All matter has some relationship to all other matter--even if one might be perceived as the “loneliest” molecule in existence.

To apply this theory to the extension of physical travel (away from geographical proximity): the various means of transportation afforded to humans within the past two centuries especially--and specifically, to the rather recent revolution of travel, via computers--this is where the analogy changes, mutates, expands: proximity undergoes a more universal meaning, but still within the confines of relative orbit (being our Earth’s, in this instance), aided by the tools of travel, machinery commonly known as the computer, the cell phone, the fax, etc. Now, people congregate in various configurations online, emanating from diverse “states” and “countries” all over the world--allowing chance meeting to no longer be a matter of purely physical geography; “Matter” of “Mind” exerts more force than ever before, and has altered modes of association: we orbit, as particles, around one another, within orbits of gravitational thought patterns now--willingly, and not out of physical, proximate obligation. This fairly new development is a harbinger of an evolution in human interaction and contact that is more reflective of our increasing understanding of the expansion of the Universe, in which our planet Earth is only a tiny particle.

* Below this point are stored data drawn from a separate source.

Relaxed structures: TaW2Mo2

Films of TaW2Mo2 with (0001) faces were cut to different thicknesses. Each has the bulk's composition, and bare surfaces. Indices refer to the conventional cell of the ordered crystal (R-3m). The in-plane lattice was held at the bulk's, and all atoms relaxed.

The (0001) surface of TaW2Mo2 (R-3m), 4.6 Å film, relaxed in r2SCAN:
5
Lattice="4.5107 0 0 -2.2553 3.9063 0 0 0 16.6088" pbc="T T F"
Mo 2.255 1.302 6.734
W 0 0 7.464
Ta 0 2.604 8.304
W 2.255 1.302 9.145
Mo 0 0 9.875

The (0001) surface of TaW2Mo2 (R-3m), 4.6 Å film, relaxed in PBEsol:
5
Lattice="4.4832 0 0 -2.2416 3.8826 0 0 0 16.6088" pbc="T T F"
Mo 2.242 1.294 6.741
W 0 0 7.461
Ta 0 2.588 8.304
W 2.242 1.294 9.148
Mo 0 0 9.868

The (0001) surface of TaW2Mo2 (R-3m), 4.6 Å film, relaxed in r2SCAN+SOC:
5
Lattice="4.5122 0 0 -2.2561 3.9077 0 0 0 16.6088" pbc="T T F"
Mo 2.256 1.303 6.732
W 0 0 7.464
Ta 0 2.605 8.304
W 2.256 1.303 9.145
Mo 0 0 9.877

The (0001) surface of TaW2Mo2 (R-3m), 9.1 Å film, relaxed in r2SCAN:
10
Lattice="4.5107 0 0 -2.2553 3.9063 0 0 0 21.1696" pbc="T T F"
Mo 2.255 1.302 6.722
W 0 0 7.43
Ta 0 2.604 8.175
W 2.255 1.302 9.228
Mo 0 0 10.063
Mo 0 2.604 11.107
W 2.255 1.302 11.942
Ta 0 0 12.994
W 0 2.604 13.74
Mo 2.255 1.302 14.448

The (0001) surface of TaW2Mo2 (R-3m), 9.1 Å film, relaxed in PBEsol:
10
Lattice="4.4832 0 0 -2.2416 3.8826 0 0 0 21.1696" pbc="T T F"
Mo 2.242 1.294 6.74
W 0 0 7.444
Ta 0 2.588 8.192
W 2.242 1.294 9.241
Mo 0 0 10.067
Mo 0 2.588 11.103
W 2.242 1.294 11.928
Ta 0 0 12.978
W 0 2.588 13.726
Mo 2.242 1.294 14.429

The (0001) surface of TaW2Mo2 (R-3m), 9.1 Å film, relaxed in r2SCAN+SOC:
10
Lattice="4.5122 0 0 -2.2561 3.9077 0 0 0 21.1696" pbc="T T F"
Mo 2.256 1.303 6.721
W 0 0 7.435
Ta 0 2.605 8.182
W 2.256 1.303 9.228
Mo 0 0 10.067
Mo 0 2.605 11.102
W 2.256 1.303 11.942
Ta 0 0 12.987
W 0 2.605 13.735
Mo 2.256 1.303 14.449

The (0001) surface of TaW2Mo2 (R-3m), 13.7 Å film, relaxed in r2SCAN+SOC:
15
Lattice="4.5122 0 0 -2.2561 3.9077 0 0 0 25.7305" pbc="T T F"
Mo 2.256 1.303 6.711
W 0 0 7.428
Ta 0 2.605 8.189
W 2.256 1.303 9.209
Mo 0 0 10.076
Mo 0 2.605 11.055
W 2.256 1.303 11.945
Ta 0 0 12.865
W 0 2.605 13.785
Mo 2.256 1.303 14.675
Mo 0 0 15.655
W 0 2.605 16.521
Ta 2.256 1.303 17.542
W 0 0 18.303
Mo 0 2.605 19.019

May we each exude the most evolutionary, expansive force, of which we are most capable.

© Carol Maric
All Rights Reserved

3 Comments:

Blogger Sportive Tricks said...

I think my synapses just snapped.

8:56 AM  
Blogger Billychic said...

I am so damned excited to have such a talented bunch of writers with such a wide array of subjects.

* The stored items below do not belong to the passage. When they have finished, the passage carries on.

Relaxed structures: Na4NpO5

In Na4NpO5, a fraction x of the Na atoms was replaced by Li. Every composition used one cell of 10 atoms with 4 of these sites, and the atoms and the lattice relaxed.

Na4NpO5 (I4/m), spin-polarized, relaxed in r2SCAN:
{"group": "I4/m", "cell": {"a": 7.467, "c": 4.615}, "sites": [["Na", "8h", 0.0976, 0.6973, 0.5], ["Np", "2a", 0, 0, 0], ["O", "2b", 0, 0, 0.5], ["O", "8h", 0.0783, 0.7436, 0]]}

Na4NpO5 (I4/m), spin-polarized, relaxed in HISS:
{"group": "I4/m", "cell": {"a": 7.488, "c": 4.609}, "sites": [["Na", "8h", 0.1009, 0.6998, 0.5], ["Np", "2a", 0, 0, 0], ["O", "2b", 0, 0, 0.5], ["O", "8h", 0.0744, 0.749, 0]]}

Na3LiNpO5 (Cm), spin-polarized, relaxed in HISS:
{"group": "Cm", "cell": {"a": 10.067, "b": 4.567, "c": 7.159, "beta": 131.93}, "sites": [["Li", "2a", 0.3599, 0, 0.1359], ["Na", "2a", 0.0872, 0.5, 0.7782], ["Na", "2a", 0.1979, 0, 0.6068], ["Na", "2a", 0.3093, 0.5, 0.4013], ["Np", "2a", 0.0076, 0, 0.0149], ["O", "2a", 0.095, 0, 0.8346], ["O", "2a", 0.2584, 0, 0.3279], ["O", "2a", 0.267, 0.5, 0.6947], ["O", "2a", 0.4206, 0.5, 0.1909], ["O", "2a", 0.4971, 0, 0.0149]]}

Na2Li2NpO5 (Cm), spin-polarized, relaxed in r2SCAN:
{"group": "Cm", "cell": {"a": 10.042, "b": 4.514, "c": 7.107, "beta": 134.17}, "sites": [["Li", "2a", 0.2861, 0.5, 0.4065], ["Li", "2a", 0.3775, 0, 0.1672], ["Na", "2a", 0.0857, 0.5, 0.7684], ["Na", "2a", 0.1905, 0, 0.6034], ["Np", "2a", 0.0098, 0, 0.0108], ["O", "2a", 0.0119, 0.5, 0.0303], ["O", "2a", 0.0953, 0, 0.8273], ["O", "2a", 0.251, 0.5, 0.655], ["O", "2a", 0.2775, 0, 0.3529], ["O", "2a", 0.4147, 0.5, 0.1782]]}

Na2Li2NpO5 (Cm), spin-polarized, relaxed in HISS:
{"group": "Cm", "cell": {"a": 9.991, "b": 4.526, "c": 7.091, "beta": 134.02}, "sites": [["Li", "2a", 0.2757, 0.5, 0.4008], ["Li", "2a", 0.3778, 0, 0.1628], ["Na", "2a", 0.0837, 0.5, 0.7656], ["Na", "2a", 0.1909, 0, 0.6053], ["Np", "2a", 0.0116, 0, 0.0116], ["O", "2a", 0.0134, 0.5, 0.0332], ["O", "2a", 0.0973, 0, 0.8343], ["O", "2a", 0.2558, 0.5, 0.662], ["O", "2a", 0.2747, 0, 0.3488], ["O", "2a", 0.4191, 0.5, 0.1757]]}

NaLi3NpO5 (Cm), spin-polarized, relaxed in HISS:
{"group": "Cm", "cell": {"a": 9.606, "b": 4.486, "c": 6.778, "beta": 133.81}, "sites": [["Li", "2a", 0.1947, 0, 0.7847], ["Li", "2a", 0.306, 0.5, 0.206], ["Li", "2a", 0.3888, 0, 0.5963], ["Na", "2a", 0.0847, 0.5, 0.3993], ["Np", "2a", 0.0037, 0, 0.0005], ["O", "2a", 0.0871, 0, 0.3625], ["O", "2a", 0.2417, 0.5, 0.838], ["O", "2a", 0.2721, 0, 0.1891], ["O", "2a", 0.4263, 0.5, 0.6436], ["O", "2a", 0.4949, 0, 0.98]]}

Li4NpO5 (I4/m), spin-polarized, relaxed in HISS:
{"group": "I4/m", "cell": {"a": 6.595, "c": 4.439}, "sites": [["Li", "8h", 0.0807, 0.6905, 0.5], ["Np", "2a", 0, 0, 0], ["O", "2b", 0, 0, 0.5], ["O", "8h", 0.0832, 0.7159, 0]]}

This, here, is an example of a subject that I would have loved to expound upon but I would have taken a less scientific and analytic approach...and I am thrilled that someone else did.

I was just thinking in my shower today, as I prepared to travel upstate for the weekend to see my boyfriend (which is also another issue of distance and the capabilities of one to maintain said relationship), that I have many friends - people I can honestly say that I love dearly and care about - that I have not seen in years. In fact, I have not even talked to them in at least a year.

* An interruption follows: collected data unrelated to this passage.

Relaxed structures: GaAlNAs

Films of GaAlNAs with (11-20) faces were cut to different thicknesses. Each has the bulk's composition, and bare surfaces. Indices refer to the conventional cell of the ordered crystal (R3m). The in-plane lattice was held at the bulk's, and all atoms relaxed.

The (11-20) surface of GaAlNAs (R3m), 3.5 Å film, relaxed in PBEsol (Quantum ESPRESSO):
8
Lattice="6.3646 0.0007 0 -1.9265 5.7499 0 0 0 14.7505" pbc="T T F"
As 5.144 0.845 5.944
N 1.003 3.716 7.018
Al 1.338 5.496 7.131
Ga -0.681 2.881 7.151
Ga 0.282 0.007 7.599
Al 2.301 2.621 7.619
N 1.966 0.841 7.732
As 4.181 3.72 8.807

The (11-20) surface of GaAlNAs (R3m), 5.3 Å film, relaxed in PBEsol (Quantum ESPRESSO):
12
Lattice="6.3646 0.0007 0 -1.9265 5.7499 0 0 0 16.501" pbc="T T F"
As 5.392 0.589 5.982
Ga -0.633 2.879 6.58
N 1.035 3.726 6.769
Al 1.229 5.546 6.89
Ga 0.115 0.276 8.25
N 2.128 0.809 8.25
Al 1.868 2.849 8.25
As 4.18 3.653 8.25
Al 1.229 5.546 9.611
N 1.035 3.726 9.732
Ga -0.633 2.879 9.92
As 5.392 0.589 10.519

The (11-20) surface of GaAlNAs (R3m), 7.0 Å film, relaxed in PBEsol (Quantum ESPRESSO):
16
Lattice="6.3646 0.0007 0 -1.9265 5.7499 0 0 0 18.2515" pbc="T T F"
As 5.355 0.616 5.796
Ga -0.607 2.816 6.667
N 1.023 3.735 6.982
Al 1.335 5.553 7.033
Ga 0.188 0.206 7.939
N 2.11 0.783 8.213
Al 1.886 2.792 8.327
As 4.244 3.625 8.327
As 5.207 0.75 9.925
Al 0.923 5.667 9.924
N 1.146 3.658 10.039
Ga -0.775 3.081 10.312
Al 2.298 2.678 11.218
N 1.986 0.86 11.269
Ga -1.57 5.691 11.584
As 4.392 3.491 12.455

The effort you mention that one has to put into maintaining contact - exerting a stronger force - has eluded me sometimes in my life. It's almost as if I assume that they can read my thoughts and know that I love them and think about them - but the phone is not picked up, etc (on their end, either).

It is true that we are in a new age where I really don't have that excuse - an email is all it takes to maintain that link.

Perhaps it is the heart cell, that still continues to beat in time to it's companions, that tricks the mind into thinking that that is all that needs to be done.

9:45 AM  
Blogger Róisín Rua said...

Wow. You have a very unique perspective there.